*Exercise*.
Check each line of the records below and collect those that include the word "splitting".

[Saved data entries]
Computed values

Fe₃GaAl₂ in P4/mmm, (001) biaxial strain, ε = -2.4% by PBEsol+SOC → net magnetization 0.3 μ_B/atom
VCdI₄ in C2/m by rVV10 → net magnetization 0.5 μ_B/atom
AgCr₂BiF₈ in I422 by r2SCAN+rVV10 → net magnetization 0.7 μ_B/atom
Co₂Pt in P3̄m1 by SOGGA11 → net magnetization 1.3 μ_B/atom
Fe2CoGe in P4/mmm, -0.5% biaxial strain in the (100) plane by r2SCAN+rVV10 → net magnetization 1.8 μ_B/atom; vs expt.: unstrained Fe2CoGe (F-43m): saturation moment per atom = 1.35 μB (polycrystal, 5 K, SQUID magnetometry at 5 T)
Mn₂AlPd₉ in P3̄m1 by r2SCAN+rVV10 → net magnetization 0.8 μ_B/atom
B19 TiAu in Pmma, (100) biaxial strain, ε = -3% by r2SCAN → net magnetization 0.5 μ_B/atom
Sc₃CoIn₂ in P4/mmm by BLYP (remark: doubtful: the run may have ended in a false, metastable or unconverged electronic or spin state) → net magnetization 0.1 μ_B/atom
iron platinum in P4/mmm, cell parameters taken from TaPt by WC → net magnetization 1.7 μ_B/atom; vs expt.: unstrained FePt (P4/mmm): net moment = 1.7 μB/atom
ErFe₂Si₂ in I4/mmm by PBEsol → net magnetization 0.7 μ_B/atom
iron monoboride in Cmcm, applied [100]–[001] shear of +2.25% by rVV10+SOC → net magnetization 0.7 μ_B/atom; vs expt.: unstrained FeB (Pnma): saturation moment per atom = 0.549 μB (powder, magnetometry)
VPd₃ in Fmmm by WC → net magnetization 0.1 μ_B/atom
SnVAsO6 in P312 by r2SCAN (remark: not the ground state) → net magnetization 0.2 μ_B/atom
chromium diselenide in Cmcm by LDA → net magnetization 0.0 μ_B/atom
Mn3Pt in Pm-3m by PBEsol+SOC → net magnetization 0.4 μ_B/atom
NiAu in P4/nmm by PBEsol → net magnetization 0.3 μ_B/atom
MoSn₂Se₆ in C2/m by r2SCAN+rVV10 → net magnetization 0.2 μ_B/atom
Mo2Sn2PtS10 in P-3m1 by LAK → net magnetization 0.0 μ_B/atom
EuOF in R-3m by PBEsol+SOC → net magnetization 2.0 μ_B/atom
MoRhNi in P6₃/mmc by r2SCAN → net magnetization 0.4 μ_B/atom
ordered CoNiGe₀.₅Si₀.₅ in P4mm by SOGGA → net magnetization 0.1 μ_B/atom
BaCrF₆ in R3̄m, (0001) biaxial strain, ε = -1% by r2SCAN+rVV10 → net magnetization 0.2 μ_B/atom
TiV₃C₂ in P3m1, cell parameters taken from TiTa₃C₂ by LDA → net magnetization 0.0 μ_B/atom
Ca₂Mn₃As₂O₂ in I4̄m2 by vdW-DF → net magnetization 0.5 μ_B/atom
YTiAu₂Ge₂ in P3m1 by HSE06 (remark: doubtful: the k-mesh, or the interpolation on it, may be too coarse) → net magnetization 0.2 μ_B/atom
vanadium(IV) selenide in R3m, at 2 GPa by PBEsol+SOC → net magnetization 0.3 μ_B/atom
PdMn₇ in Fm3̄m by HSE06 → net magnetization 3.8 μ_B/atom
rhombohedral lanthanum iron oxide in R3̄c by HSE12s → net magnetization 1.0 μ_B/atom; vs expt.: LaFeO3 (orthorhombic perovskite, Pnma): saturation moment per atom = 0.0088 μB (single crystal, in a saturating field, weak ferromagnetic moment of canted antiferromagnet)
iron digermanide in I4/mcm, (110) biaxial strain, ε = +2.4% by OFR2 → net magnetization 0.5 μ_B/atom
Co₂NiMgN in P4/mmm by r2SCAN+SOC → net magnetization 0.6 μ_B/atom
Eu2BiSb2 in Immm by AM05+U → net magnetization 2.8 μ_B/atom
TiTaMg₂ in P4/mmm, cell parameters taken from TiTaIn₂ by HISS → net magnetization 0.5 μ_B/atom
First-principles data

Compound	Space group	Functional	Result
hexagonal BaAu$_{6}$In$_{4}$	P-6	DFT-r2SCAN	interband contribution to ε$_{2}$ at 3 eV 8.3; interband contribution to ε$_{2}$ at 5 eV 3.8
La2InF2	I4/mmm	DFT-r2SCAN	interband contribution to ε$_{2}$ at 3 eV 9.1; interband contribution to ε$_{2}$ at 5 eV 5.8
orthorhombic Cu$_{6}$GaSi	Pmm2	DFT-r2SCAN	interband contribution to ε$_{2}$ at 3 eV 15; interband contribution to ε$_{2}$ at 5 eV 7.2
monoclinic Hf$_{2}$Zr$_{3}$NbN$_{6}$	C2/m	DFT-r2SCAN	interband contribution to ε$_{2}$ at 0.5 eV 83; interband contribution to ε$_{2}$ at 0.75 eV 78; interband contribution to ε$_{2}$ at 1 eV 70; interband contribution to ε$_{2}$ at 1.25 eV 33; interband contribution to ε$_{2}$ at 1.5 eV 17; interband contribution to ε$_{2}$ at 2 eV 6.4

α-nickel(II) sulfide [P63/mmc, No. 194] was studied in PBEsol, where its D(E) averaged from about 0.2 eV below to about 0.2 eV above E_F equals 0.632 states/eV per atom, its average band velocity magnitude at E_F equals 3.431 10⁵ m/s, its G_VRH equals 22.39 GPa, its Young's modulus (Voigt–Reuss–Hill average) equals 64.19 GPa, its elastic stiffness coefficient c11 equals 208.0 GPa and its elastic stiffness coefficient c12 equals 157.0 GPa.
zirconium nitride (ZrN) [P63/mmc, No. 194] was studied in PBE, where its D(E) averaged from about 0.2 eV below to about 0.2 eV above E_F equals 0.275 states/eV per atom.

Computed values

## La2AuSe [Cmcm]
r2SCAN+rVV10 results
ε1 at 633 nm: -3.4
absorptive part ε2 of the complex permittivity for 633 nm light: 6.1

## LaY3Rh4 [R-3m]
r²SCAN results
ε1 at 633 nm: -3.2
absorptive part ε2 of the complex permittivity for 633 nm light: 11

## Zr3Ga [Pm-3m]
r²SCAN results
ε1 at 633 nm: -1.4
absorptive part ε2 of the complex permittivity for 633 nm light: 20

## NiPd3As8 [R-3]
r²SCAN results
ε1 at 633 nm: 12
absorptive part ε2 of the complex permittivity for 633 nm light: 32

## CrFe3B2 [Fmm2]
r²SCAN results
ε1 at 633 nm: 5.5
absorptive part ε2 of the complex permittivity for 633 nm light: 28

## HfZrGa6 [P4/mmm]
r²SCAN results
ε1 at 633 nm: -7.9
absorptive part ε2 of the complex permittivity for 633 nm light: 16

## Y8Si5As [I-4]
r²SCAN results
ε1 at 633 nm: 3.2
absorptive part ε2 of the complex permittivity for 633 nm light: 15

## Ca2Pd4InSn3 [P-4m2]
r²SCAN results
ε1 at 633 nm: -12
absorptive part ε2 of the complex permittivity for 633 nm light: 12

## ScZrAl4 [F-43m]
r²SCAN results
ε1 at 633 nm: 3.6
absorptive part ε2 of the complex permittivity for 633 nm light: 37

## Ga4Bi [Imma]
r²SCAN results
ε1 at 633 nm: -45
absorptive part ε2 of the complex permittivity for 633 nm light: 37

## MgPt15Zn4 [P4/mmm]
r²SCAN results
ε1 at 633 nm: -5.9
absorptive part ε2 of the complex permittivity for 633 nm light: 26

## Sr2Rh2Zn15 [R-3m]
r²SCAN results
ε1 at 633 nm: -12
absorptive part ε2 of the complex permittivity for 633 nm light: 20

## Y3RuAl3Si2 [P-62m]
r²SCAN results
ε1 at 633 nm: 10
absorptive part ε2 of the complex permittivity for 633 nm light: 17

## VWMo6 [Cmmm]
r²SCAN results
ε1 at 633 nm: -1.3
absorptive part ε2 of the complex permittivity for 633 nm light: 28

## ZrCu2Ga3 [Cmmm]
r²SCAN results
ε1 at 633 nm: 5.6
absorptive part ε2 of the complex permittivity for 633 nm light: 19

## Sr2Au4ZnGe3 [P-4m2]
r²SCAN results
ε1 at 633 nm: 1.2
absorptive part ε2 of the complex permittivity for 633 nm light: 17

## La4InGe2 [I-42d]
r²SCAN results
ε1 at 633 nm: 2.8
absorptive part ε2 of the complex permittivity for 633 nm light: 16

## HfTi2Zn [P4/mmm]
r²SCAN results
ε1 at 633 nm: -4.3
absorptive part ε2 of the complex permittivity for 633 nm light: 24

## Y6Mg23Ru [Fm-3m]
r²SCAN results
ε1 at 633 nm: -14
absorptive part ε2 of the complex permittivity for 633 nm light: 19

## LuZrGe4 [Amm2]
r²SCAN results
ε1 at 633 nm: -1.1
absorptive part ε2 of the complex permittivity for 633 nm light: 22

## Nb2Ni9Ga [P4/mmm]
r²SCAN results
ε1 at 633 nm: 1.7
absorptive part ε2 of the complex permittivity for 633 nm light: 38

## CaRh2PdB [P4/mmm]
r²SCAN results
ε1 at 633 nm: 2.0
absorptive part ε2 of the complex permittivity for 633 nm light: 26

## CaY3Mg8 [P3m1]
r²SCAN results
ε1 at 633 nm: -5.7
absorptive part ε2 of the complex permittivity for 633 nm light: 7.2

## Ca2Pd3SnGe4 [P-4m2]
r²SCAN results
ε1 at 633 nm: -4.4
absorptive part ε2 of the complex permittivity for 633 nm light: 16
First-principles data

DFT-r2SCAN run on As4HfNi8Zr in Cmmm, (100)-plane biaxial strain: +2%, cell clamped out of plane finished: avg. NN distance rNN = 2.423 Å, minimum distance from Ni to its nearest neighbors = 2.354 Å, maximum first-shell bond length around nickel = 2.639 Å
SCAN+rVV10 run on Pd2PtYb in P4/mmm, -1.6% equibiaxial strain in (001) finished: density of states within about 0.2 eV of the Fermi energy = 0.905 states/eV per atom, ⟨vF⟩ = 3.721 10⁵ m/s, strain-induced change in total energy = 5.546 meV per atom, average in-plane normal stress (+ tensile, − compressive) = -3.385 GPa
PET-OMat-S (machine-learned potential) run on FeNb3Ru2Ti6 in Cmmm finished: volume per atom = 15.9 A^3/atom
r2SCAN+rVV10 run on Pt2S10Sn2Ti in P3m1 finished: E_form = -0.74 eV atom⁻¹
PET-OMAD-S (machine-learned potential) run on Al5NbTi6 in Cmmm, +0.8% equibiaxial strain in (010) finished: volume per atom = 16.1 A^3/atom
DFT-PBEsol run on Ga6MgZr in C2/m, chemically ordered, C2/m finished: density of states within about 0.4 eV of the Fermi energy = 0.378 states/eV per atom, ΔE vs. P4/mmm order = -0.903 meV per atom
PBEsol+D3 run on ordered Rb0.5K0.5C in Pmm2 (remark: doubtful: it includes the strain energy of another functional's geometry) finished: ΔE vs. Pmmn order = 33.75 meV per atom
DFT-r2SCAN run on CuPd2Pt3 in P-3m1, P = 6 GPa finished: optical reflectance for 589 nm light = 73.33 %, refractive index at 589 nm = 1.974, optical constant k at λ = 589 nm = 4.556, refractive index at 193 nm = 1.277, optical constant k at λ = 193 nm = 1.481
DFT-PBEsol run on KGeP in R3m finished: θD from elastic constants = 328.8 K
evGW0@r2SCAN run on Be4Zn2Se5Te in P3m1 finished: theoretical Eg = 3.45 eV
DFT (LDA) run on AsMn8P2Sb5 in Cm (remark: doubtful: it includes the strain energy of another functional's geometry) finished: E_form = -0.07 eV atom⁻¹
PBEsol+DMFT run on Ir4RuSi5 in Cmmm, at the lattice parameters of RuCo4Si5 finished: maximum long-time d-shell magnetic moment in the paramagnetic phase = 0.095 Bohr magnetons, largest equal-time local magnetic moment of any d shell = 1.349 Bohr magnetons, quasiparticle mass enhancement = 1.020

Calculations on K3CaIr2O9 (P6_3/mmc, #194) with DFT-r2SCAN yield a maximum ρλ over the transport axes of 455 ×10⁻¹⁶ Ω m².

G0W0@r2SCAN gives K₄Hf₅O₁₂ (potassium hafnium oxide) [P3̄m1, trigonal] (remark: or more) a G0W0 hole effective mass along the heaviest direction of 50 m₀.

DFT results

Crystal & Symmetry & Case & Functional & Remark & Electron-wind coefficient K = Z*_wind ρ for current along the jump (negative for a push along the electron flow) [micro-ohm cm] \\
\hline
ruthenium metal & P6_3/mmc, No. 194 & exchange of a solute W atom with a neighboring Ru vacancy, migration path of 2.64 Å, initial-to-final site vector (0.33, 0.67, 0.5) in crystal coordinates & PBEsol + a wind-force scattering model & the same calculation in r2SCAN missed its lab check; its sign is often wrong in transition metals & 139 \\
zirconium disilicide & Cmcm, No. 63 & hop of a host Si atom into an adjacent Si vacancy, Si(4c) → Si(4c) jump between equivalent sites, d = 2.6 Å, fractional displacement (-0.5, 0, -0.5), site with nearest neighbor Si at 2.60 Å & RPBE + a wind-force scattering model & the same calculation in r2SCAN missed its lab check; the scattering model may not suit this case; its sign is often wrong in transition metals & -209 \\
Al2Lu & Fd-3m, No. 227 & hop of a host Lu atom into an adjacent Lu vacancy, migration path of 3.34 Å, initial-to-final site vector (0.25, 0.25, 0.25) in crystal coordinates & PBEsol + a wind-force scattering model & the same calculation in r2SCAN missed its lab check; its sign is often wrong in transition metals & -285 \\
Al & Fm-3m & jump of one solute V atom into a neighboring Al vacancy, 2.83 Å jump with fractional vector 0, 0.5, 0.5 & PBEsol + a wind-force scattering model & the same calculation in r2SCAN missed its lab check; not relaxed in its magnetic state & -1093 \\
DFT results

Formula; Case; Theory; Remark; net Rh growth per cycle at 100 °C [atoms/nm²]
thermal ALD recipe for Rh on Rh(111) (pulse order: Rh(EtCp)(chd), O2, CH3OH); doses: 10 Pa for 2 s then 100 Pa for 10 s then 100 Pa for 10 s, with 5 s purges, chd: 1,3-cyclohexadiene; a mean-field microkinetic model on optB88-vdW//rev-vdW-DF2 (worse than guessing on published processes); "this model missed its lab check; the model has no sink for the precursor's carbon, so any that stays limits growth; no growth of Rh, with solid C favoured; that may be false, as this functional puts deposition too far uphill; not yet steady"; 0.052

{"compound": "LuSbO4", "space_group": "P21/c, no. 14", "method": "GGA-PBEsol", "formation energy from the elements [eV/atom]": -2.39}
{"compound": "InRuSc2", "space_group": "P4/mmm, no. 123", "system": "at 1.5 GPa", "method": "HSE", "remark": "without LO-TO splitting", "ω_max(Γ) [1/cm]": 315}
{"compound": "NbTi3Sb2P2", "space_group": "P3m1", "method": "PET-OMat-S (machine-learned potential)", "atomic volume [Å^3/atom]": 18.4}
{"compound": "Cd4S2SeTe", "space_group": "Amm2", "method": "TASK", "directional harmonic mean hole mass ⟨1/m_h*⟩⁻¹ [m_0]": 0.379}
{"compound": "Pt2Al3", "space_group": "P-3m1", "method": "GGA-PBEsol", "atomic volume [Å^3/atom]": 15.9}
{"compound": "CuNiRu", "space_group": "P4mm, no. 99", "method": "vdW-DF-cx", "remark": "doubtful: it includes the strain energy of another functional's geometry", "formation energy from the elements [eV/atom]": 0.23}
{"compound": "GaBaSr2", "space_group": "P4mm, no. 99", "method": "GGA-PBEsol", "atomic volume [Å^3/atom]": 41.2}
{"compound": "Sn3HfSSe7", "space_group": "P3m1, no. 156", "system": "+2.4% biaxial strain in the (0001) plane, other dimensions held", "method": "rVV10", "strain energy per atom [meV atom⁻¹]": 11.37, "average in-plane normal stress (+ tensile, − compressive) [GPa]": 2.728}
{"compound": "ZnCu2Sc3", "space_group": "P4/mmm, no. 123", "method": "HSE", "formation energy from the elements [eV/atom]": -0.32}
{"compound": "Sn2CN4", "space_group": "Aea2, no. 41", "system": "-1.2% uniaxial strain along [001]", "method": "GGA-PBEsol", "strain energy per atom [meV atom⁻¹]": 0.641, "uniaxial stress σ (positive in tension) [GPa]": -0.894}
{"compound": "AlInN2", "space_group": "I-42d, no. 122", "method": "AM05", "atomic volume [Å^3/atom]": 12.7}
{"compound": "SnPbSSe", "space_group": "P2/m, no. 10", "system": "-1.5% uniaxial strain along [100]", "method": "GAM", "remark": "without LO-TO splitting", "ω_max(Γ) [1/cm]": 185}
{"compound": "CdRh", "space_group": "P213, no. 198", "method": "HSE03", "calculated bandgap energy [eV]": 0.00}
{"compound": "Zr3MgN", "space_group": "Pm-3m, no. 221", "method": "r²SCAN", "atomic volume [Å^3/atom]": 18.5}
{"compound": "Al4PAs3", "space_group": "I-42m", "method": "PET-OMAD-S (machine-learned potential)", "elastic stiffness coefficient c44 [GPa]": 49.12, "Poisson's ratio ν_H in the Hill approximation": 0.276, "empirical Vickers hardness estimate [GPa]": 5.640, "aggregate compressional wave velocity V_P [km/s]": 5.963, "aggregate shear-wave velocity V_S [km/s]": 3.317, "θ_D from elastic constants [K]": 391.1}
{"compound": "TaPTe", "space_group": "C2/m, no. 12", "method": "TPSS", "DOS within ~0.4 eV of E_F [states/eV per atom]": 0.434}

*Solution to this exercise*.
{"compound": "InRuSc2", "space_group": "P4/mmm, no. 123", "system": "at 1.5 GPa", "method": "HSE", "remark": "without LO-TO splitting", "ω_max(Γ) [1/cm]": 315}
{"compound": "SnPbSSe", "space_group": "P2/m, no. 10", "system": "-1.5% uniaxial strain along [100]", "method": "GAM", "remark": "without LO-TO splitting", "ω_max(Γ) [1/cm]": 185}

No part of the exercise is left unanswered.